Directors: Rachel Bagshaw / Bijan Sheibani / Polly Findlay / Tristan Fynn-Aiduenu / Justin Audibert / Ola Ince
Based on Philip Pullman’s reworking of Grimm’s Fairy Tales, Unicorn Theatre have produced a series of readings, tempting younger readers into the world of Grimm, and inviting older readers to revisit their favourites.
A selection of six stories – including Hansel and Gretel, Cinderella and Rumpelstiltskin – are available to view online. Directed as stand-alone pieces, but designed to complement each other, these Grimm Tales may be reworked for a modern audience, but they are still recognisably the Grimm Brothers’ work. With a cultural impact on literature, film and television, the sense of macabre has not been lost in the edit.
Reading Rumpelstiltskin, Le Gateau Chocolat is warm and engaging, making them a natural storyteller. A hapless miller’s daughter is trapped into performing an impossible task – turn straw into gold or face execution. It is only with Rumpelstiltskin’s help that she survives. Her gratitude ends with her making a promise she cannot keep. Le Gateau transforms for the latter sequence into a vision of gold sequins. This is a fabulous start to the series – and the campaign for a Le Gateau and CBeebies collaboration starts right here.
The series, whilst featuring the big hitters, also drops in less familiar titles. The Devil with the Three Golden Hairs (read by Colin Morgan) is a leisurely tale of a lucky boy, defying the odds. It is full of humour – Morgan finds that readily – as the boy makes a journey to the Underworld. He must pluck three golden hairs from the head of the Devil. It turns out, even in Hell, no-one can resist a good story.
Pullman teases out the Grimm Brothers’ social commentary – these stories look at the extremes of poverty and wealth. Children are purchased for a sack of gold; others are walked into the depth of a forest because there is not enough food to keep them. In Hansel and Gretel, reader Nadia Albina reminds us that is the stepmother who wants the children gone. Their father, easily cowed, agrees. As the children are abandoned to the forest, Gretel cries out for God to help them. The bonds of civility – family, society, religion – fall away as the children fend for themselves.
Grimm Tales also offers an opportunity to re-examine our favourites. In her reading of Cinderella, Cecilia Noble gently takes us through the narrative. We quickly learn that the version in our heads is an amalgamation of cartoons and heavily altered children’s books. In order to fit into the glass slipper, the Evil Stepsisters hack away at their feet with a knife. Even as Cinderella heads down the aisle, the Grimms have one last trick. This is a far bloodier resolution than Disney’s singing bluebirds would have you believe. Philip Pullman has, importantly, ensured that the stories have lost none of their capacity for grossness – and it will keep older children hanging on every word.

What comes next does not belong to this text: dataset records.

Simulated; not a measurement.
{"formula": "Cu2ZnSnSe3S", "space_group": "P1", "property": "surface energy and band edges", "of": {"face": "(0 1 0)", "terminations": ["half a plane of Cu, with Se at 0.45 Å beneath it as cut", "half a plane of Cu, with Se at 0.62 Å beneath it as cut"]}, "method": {"name": "r²SCAN on a slab", "program": "dft"}, "notes": ["The cut leaves half of one plane on each side, and a face that ends in a whole plane can have very different values.", "The cut breaks 7.1 Cu–Se (2.42 to 2.43 Å), 2.8 Zn–Se (2.46 Å) and 1.4 Cu–S (2.27 Å) bonds per nm², for the two new faces together.", "The slab's two sides differ, so its energy and stress are their means, and any pair of numbers is in the order of the terminations.", "The slab is bare and stoichiometric. A learned potential (PET-OMat) chose its cut.", "The values leave out spin–orbit coupling.", "The remaining notes are on the crystal's structure and ground state.", "r²SCAN puts Cu's and Ag's filled d levels too high, so such a compound's gap is typically 0.6 to 1.1 eV too narrow, and can close."], "caution": "Some of these results are doubtful; see the notes after them.", "values": {"mean_surface_energy_J_per_m2": null, "ionisation_energy_eV": null, "electron_affinity_eV": null}, "structure": {"cell": {"a": 5.625, "b": 5.627, "c": 6.872, "alpha": 114.05, "beta": 113.9, "gamma": 90.16}, "sites": [["Cu", "1a", 0, 0, 0], ["Cu", "1a", 0.2953, 0.7635, 0.5282], ["Zn", "1a", 0.5277, 0.4827, 0.0084], ["Sn", "1a", 0.7702, 0.2402, 0.5157], ["Se", "1a", 0.1623, 0.6411, 0.7755], ["Se", "1a", 0.3739, 0.373, 0.2542], ["Se", "1a", 0.9134, 0.8537, 0.2547], ["S", "1a", 0.6448, 0.1129, 0.7714]], "relaxed_in": "r²SCAN", "starting_structure": "a calculated one from the Materials Project", "slab": {"atoms": 64, "thickness_A": 20.1, "surface_cell": {"a": 6.87, "b": 10.54, "gamma": 77.3}}}, "ground_state": {"method": "r²SCAN", "program": "dft", "energy_above_hull_meV_per_atom": 16, "magnetic_order": "none"}, "notes_on_the_results": {"notes": ["As cut, the slab seems to have an electric field inside, from a polar cut or from charge that passes between its sides, and it wasn't relaxed. Another termination of this face needn't have one. Such a field tilts a slab's levels, and makes its energy depend on its thickness. So its figures are unreliable, and none is given as a value."], "on_the_method": {"known_error": "None applies, since it gives no value."}}, "run_times": {"this_property": ["The learned potential PET-OMat, first guess at the structure, which DFT may not use (8 atoms): 15 s on 4 vCPUs (AMD EPYC).", "The learned potential PET-OMat, screening and relaxations of candidate slabs, 6 runs (at most 128 atoms): from 37 s (1 face) to 2.5 min (14 faces) on 16 vCPUs, summing to 7.2 min.", "r²SCAN single point, 34 runs: from 22 s (16 atoms, 105 k-points) to 5.3 min (64 atoms, 48 k-points, cell with vacuum) on 16 vCPUs (AMD EPYC), summing to 68 min.", "r²SCAN single point, 8 runs: from 22 s (8 atoms, 150 k-points) to 59 s (24 atoms, 9 k-points, cell with vacuum) on 4 vCPUs (AMD EPYC), summing to 4.7 min.", "r²SCAN relaxation in a fixed cell, 6 runs (cell with vacuum): from 45 s (24 atoms, 16 k-points, 5 steps) to 3.4 min (40 atoms, 36 k-points, 5 steps) on 16 vCPUs (AMD EPYC), summing to 10 min.", "HSE06 single point with band energies, 2 runs (8 atoms, 100 k-points): 54 s (bands at 7 k-points) and 57 s (bands at 2 k-points) on 16 vCPUs (AMD EPYC).", "HSE06 single point, 3 runs: from 3.0 min (8 atoms, 100 k-points) to 11 min (24 atoms, 9 k-points, cell with vacuum) on 16 vCPUs (AMD EPYC), summing to 25 min.", "r²SCAN single point with band energies, 2 runs (8 atoms, bands at 1 k-point): 20 s (100 k-points) and 22 s (5×5×5 k-mesh) on 4 vCPUs (AMD EPYC).", "Together these used 30 vCPU-hours.", "These runs were for 11 cuts of its faces together."]}}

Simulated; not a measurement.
{"formula": "LiGaHfBr6", "space_group": "P-31c", "property": "refractive index and optical absorption", "method": {"name": "r²SCAN+rVV10 by independent particles, moved to HSE06's gap, without excitons, local fields, phonons or spin–orbit coupling", "program": "dft", "known_error": "In our tests on 54 crystals with direct gaps over 1.2 eV, it missed the refractive index measured below the gap by 3% on average, while Abbe numbers were about a quarter too high, and absorption near the edge was often only half the measured."}, "notes": ["The onsets share the error of HSE06's gap. In our tests on 31 oxides and halides of Zn, Cd, Ga, In, Ge, Sn or Sb, HSE06's gap was nearly always narrower than the measured one, by 0.55 eV on average.", "The remaining notes are on the crystal's structure and ground state.", "The gap of a halide in r²SCAN+rVV10 is typically 25 to 35% too narrow, by our tests."], "caution": "Some of these results are doubtful; see the notes after them.", "structure": {"cell": {"a": 6.851, "c": 13.054}, "sites": [["Li", "2c", "1/3", "2/3", 0.25], ["Ga", "2b", 0, 0, 0], ["Hf", "2d", "2/3", "1/3", 0.25], ["Br", "12i", 0.0102, 0.3696, 0.634]], "relaxed_in": "r²SCAN+rVV10", "starting_structure": "a calculated one from the Alexandria database"}, "values": {"refractive_index_at_long_wavelengths": 2.09, "electronic_permittivity": 4.39, "refractive_index_at_589_nm": 2.21, "refractive_index_at_589_nm_by_polarisation": {"across c": 2.2, "along c": 2.24}, "birefringence_at_long_wavelengths": 0.026, "birefringence_at_589_nm": 0.041, "abbe_number": 11, "onset_of_direct_absorption_at_1_per_μm_eV": 3.19, "onset_above_band_gap_eV": 0.4, "onset_of_direct_absorption_at_10_per_μm_eV": 3.35, "direct_absorption_at_589_nm_per_μm": 0, "efficiency_of_an_ideal_solar_cell_0.5_μm_thick_by_direct_absorption_percent": 2.6}, "ground_state": {"method": "r²SCAN+rVV10", "program": "dft", "energy_above_hull_meV_per_atom": 42, "magnetic_order": "none"}, "notes_on_the_results": {"notes": ["Every transition is moved up by 0.59 eV, which makes the least direct gap 3.09 eV, as in HSE06. The band gap in HSE06 is 2.79 eV, and without phonons nothing is absorbed between the two.", "The transition across r²SCAN+rVV10's least direct gap, at Γ, is weak: its Kane energy 2|p|²/m is 0.62 eV, as a mean over polarisations (0.93 across c and 0.00 along c). That is summed over the 2 transitions within about 0.03 eV of the lowest. The first transition at that point whose mean Kane energy is 1 eV or more lies 1.42 eV higher.", "Some polarisation reaches 1 per μm at 3.14 eV, and at 3.31 eV all of them do, a spread of 0.17 eV. By axis, it is first reached at 3.14 eV across c and 3.31 eV along c.", "Up to 10 eV, the mean ε₂, smoothed by 0.1 eV, has peaks of 3.9 at 3.5 eV, 6.4 at 5.2 eV and 4.5 at 6.8 eV.", "Sunlight (AM1.5G) offers 3.2 mA/cm² above the band gap of 2.79 eV, of which a film 500 nm thick on a mirror, with no reflection at its front, absorbs 1.1 by direct transitions. With only the radiative loss of a perfect absorber with that gap, a film's efficiency would be 2.6%.", "Spin–orbit coupling, which is left out, narrows the least direct gap by 0.06 eV, and may move the onsets by as much."]}, "run_times": {"this_property": ["HSE06 single point with band energies (18 atoms, 32 k-points, bands at 2 k-points): 2.2 min on 16 vCPUs (Intel Xeon).", "r²SCAN+rVV10 single point with independent-particle optics (18 atoms, 48 k-points, 188 bands, k·p interpolation between the k-points): 2.2 min on 4 vCPUs (Intel Xeon).", "r²SCAN+rVV10 single point with independent-particle optics (18 atoms, 48 k-points, 1 k-point for the optics, 50 empty bands): 54 s on 4 vCPUs (Intel Xeon).", "Together these used 48 vCPU-minutes."]}}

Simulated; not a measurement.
{"formula": "Rb2Au2Pb", "space_group": "C2/c", "property": "Bader charges", "method": {"name": "r²SCAN, with Bader's analysis of the density", "program": "our DFT code", "known_error": "In our tests on over 100 crystals, our DFT code's and VASP's mean charges of an element differed by 0.01 e in the median, and by about 0.3 e at most, in perchlorates, where our DFT code's match a calculation with all the electrons."}, "notes": ["A Bader charge is not an oxidation state: in a salt it's usually smaller, and in an alloy it also counts how the atoms share the space.", "Our own script averages the atoms' charges, and gives any maximum of the density on a bond between two like atoms of a non-metal or metalloid to those atoms.", "Electrons between the atoms, as in an electride, count as an atom's unless the density has a maximum there.", "The values leave out spin–orbit coupling."], "values": {"mean_charges_e": {"Rb": 0.73, "Au": -0.75, "Pb": 0.03}, "mean_basin_volumes_Å3": {"Rb": 29.5, "Au": 35.0, "Pb": 37.6}}, "structure": {"cell": {"a": 11.501, "b": 7.083, "c": 8.321, "beta": 100.62}, "sites": [["Rb", "8f", 0.1452, 0.1275, 0.1303], ["Au", "8f", 0.1426, 0.3495, 0.4964], ["Pb", "4e", 0, 0.5843, 0.25]], "relaxed_in": "r²SCAN", "starting_structure": "a calculated one from the Alexandria database"}, "ground_state": {"method": "r²SCAN", "program": "our DFT code", "energy_above_hull_meV_per_atom": 43, "magnetic_order": "none"}, "run_times": {"this_property": ["Our DFT code, r²SCAN single point with Bader charges (10 atoms, 288 k-points): 18 s on 16 vCPUs (Intel Xeon)."]}}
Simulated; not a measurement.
{"formula": "In4SeS3", "space_group": "Pmn2_1", "property": "spontaneous polarisation and its reversal", "method": {"name": "r²SCAN+rVV10, with a search for a non-polar structure from which the Berry phase could be followed, at 0 K", "program": "The DFT code, with our own scripts for that search", "known_error": "In our tests on eight crystals a second program repeated the reference's energy within about 4 meV per atom, but those references all had sound paths to their crystals, and lay less than 200 meV per atom above them."}, "notes": ["The reference was relaxed with its symmetry held, and is given with its own axes, origin and order of sites.", "Of three far references that were found, DFT was given only the one that a learned potential, PET-OMat, chose after relaxing each itself. No value here is the potential's."], "caution": "Some of these results are doubtful; see the notes after them.", "structure": {"cell": {"a": 7.869, "b": 9.598, "c": 6.394}, "sites": [["In", "2a", 0, 0.1213, 0], ["In", "2a", 0, 0.8678, 0.4901], ["In", "4b", 0.2256, 0.3443, 0.4647], ["Se", "2a", 0, 0.8606, 0.8985], ["S", "2a", 0, 0.1163, 0.3907], ["S", "4b", 0.2443, 0.2649, 0.8924]], "relaxed_in": "r²SCAN+rVV10", "starting_structure": "a calculated one from the Alexandria database"}, "values": {"spontaneous_polarisation_μC_per_cm2": null, "switching_barrier_upper_bound_meV_per_atom": null, "polar_well_depth_upper_bound_meV_per_atom": 40.4, "ideal_switching_field_upper_bound_MV_per_cm": null, "reference_energy_above_the_crystal_meV_per_atom": 40.4, "reference_structure": {"space_group": "Pmmn", "origin_choice": 2, "cell": {"a": 5.859, "b": 7.919, "c": 9.68}, "sites": [["In", "2a", 0.25, 0.25, 0.1178], ["In", "2b", 0.25, 0.75, 0.1438], ["In", "4e", 0.25, 0.5358, 0.6532], ["Se", "2a", 0.25, 0.25, 0.853], ["S", "2b", 0.25, 0.75, 0.8913], ["S", "4e", 0.25, 0.0112, 0.2814]]}}, "ground_state": {"method": "r²SCAN+rVV10", "program": "dft", "energy_above_hull_meV_per_atom": 143, "magnetic_order": "none"}, "notes_on_the_results": {"notes": ["No polarisation or barrier is given. The reference is a non-polar structure halfway to the reversed crystal, but it has no gap, or one under 0.15 eV, in r²SCAN+rVV10 (whose gaps are usually too narrow). Each atom is taken straight to a nearby place of its kind in the reversed copy, so routes on which a group turns far, and most on which layers slide, aren't tried.", "The search went on to far references, which take a large shear, or a shift of over 1.2 Å for some atom or 0.56 Å as a root mean square. Their paths' values are printed only for comparison, since a real crystal may well not switch by so long a route.", "A far one, in space group Pmna, lies 128 meV per atom above the crystal. Its unrelaxed path's barrier is 173 meV per atom, and it carries 2.0 μC/cm².", "The remaining notes are on the crystal's structure and ground state.", "At its size, the gap in r²SCAN+rVV10 is typically 20 to 40% too narrow, by our tests, and can be under half the real one."]}, "run_times": {"this_property": ["r²SCAN+rVV10 relaxation, 6 runs (16 atoms): from 15 s (96 k-points, 2 steps) to 28 s (24 k-points, 14 steps) on 16 vCPUs (AMD EPYC), summing to 2.0 min.", "The learned potential PET-OMat, screening of polarisation-switching paths (16 atoms, 3 paths): 49 s on 4 vCPUs (AMD EPYC).", "r²SCAN+rVV10 single point with band energies, 2 runs (16 atoms, 54 k-points): 11 s (bands at 28 k-points) and 17 s (bands at 85 k-points) on 16 vCPUs (AMD EPYC).", "r²SCAN+rVV10 single point with Berry-phase polarisation, 11 runs (16 atoms, 80 k-points): 50 to 69 s each on 16 vCPUs (AMD EPYC), summing to 11 min.", "Together these used 3.5 vCPU-hours."]}}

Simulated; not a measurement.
{"formula": "K2LiRh3F12", "space_group": "R-3m", "property": "orbital make-up of the electronic states", "method": {"name": "r²SCAN, with Löwdin's projections of the states", "program": "our DFT code", "known_error": "In our tests on 61 crystals, our DFT code and VASP agreed within 0.05 eV on a centre and 1 point on a share nine times in ten, but another choice of orbitals often changes a share by 10 to 60% of itself, and typically moves a centre by 0.1 eV, or by 0.3 for an early metal's d and 0.7 for a metal's p."}, "notes": ["Our DFT code projects the states on free atoms' orbitals, made orthogonal by Löwdin's method, and our own script averages over energy, so counts and shares are approximate.", "A shell's centre is the mean energy of the middle 80% of its filled states, over all its element's atoms, and its marks are the means around their 10% and 90% points. Its count includes its share of the bonds, so a formally empty shell has one too.", "What a shell has below the lowest energy that is counted, as in the 2s bands of N, O and F, is left out, so its count can be short.", "Energies are from the valence-band top, and states are counted down to −12 eV, or −17 for K 3p. A shell may have gaps between its marks, so its centre is a mean and needn't be a level. Weight in a distant band can pull a mark far out, and the centre too.", "The shares of the highest filled and the lowest empty state are means over any states that are degenerate with them. Those within 0.3 eV can differ, since a flatter band nearby can outweigh that state.", "The rest of the states lies in shells that aren't named, such as most elements' outer s, or in no orbital, as between the atoms. Most metals' empty p shells aren't projected on, so their neighbours' counts and shares take in part of that weight.", "The remaining notes are on the crystal's structure and ground state.", "In our tests on compounds of Rh, Ir, Pd, Pt or Au with oxygen or a halogen, the gap in r²SCAN was typically 30 to 50% narrower than HSE06's, which may itself be too wide."], "structure": {"cell": {"a": 7.177, "c": 17.887}, "sites": [["K", "6c", 0, 0, 0.3493], ["Li", "3a", 0, 0, 0], ["Rh", "9d", 0.5, 0, 0.5], ["F", "18h", 0.1376, 0.8624, 0.1948], ["F", "18h", 0.1366, 0.8634, 0.9408]], "relaxed_in": "r²SCAN", "starting_structure": "a calculated one from the Alexandria database"}, "values": {"filled_shells": {"K 3p": {"electrons_per_atom": 6.0, "centre_eV": -12.45, "lower_mark_eV": -12.5, "upper_mark_eV": -12.4}, "Rh 4d": {"electrons_per_atom": 7.1, "centre_eV": -2.05, "lower_mark_eV": -6.6, "upper_mark_eV": -0.1}, "F 2p": {"electrons_per_atom": 5.6, "centre_eV": -4.37, "lower_mark_eV": -6.7, "upper_mark_eV": -2.1}}, "shares_within_0.3_eV_of_the_valence_band_top_percent": {"Rh 4d": 70, "F 2p": 28, "the rest": 2}, "shares_within_0.3_eV_of_the_conduction_band_bottom_percent": {"Rh 4d": 71, "F 2p": 22, "the rest": 7}, "shares_of_the_highest_filled_state_percent": {"Rh 4d": 71, "F 2p": 27, "the rest": 2}, "shares_of_the_lowest_empty_state_percent": {"Rh 4d": 72, "F 2p": 21, "the rest": 7}}, "ground_state": {"method": "r²SCAN", "program": "our DFT code", "energy_above_hull_meV_per_atom": 46, "magnetic_order": "none"}, "notes_on_the_results": {"notes": ["The highest energy at which K 3p holds most of the states is −12.35 eV, and the next band begins 4.45 eV above that."]}, "run_times": {"this_property": ["Our DFT code, r²SCAN single point with density of states (18 atoms, 5×5×5 k-mesh, 10×10×10 k-mesh for the density of states): 32 s on 16 vCPUs (Intel Xeon)."]}}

This is a project where every component part has come together. The editorial choices by Pullman, the lightness of touch used by the directors – the Grimm legacy is handled with confidence throughout, and as a result, the story-telling has a clarity and sense of purpose. With a wonderfully atmospheric soundtrack from Jon McLeod, Grimm Tales allow the stories to draw us into another world. The readers guide us, with warmth and wit, encouraging us to go further into the dark heart of fiction. Deeper into the woods.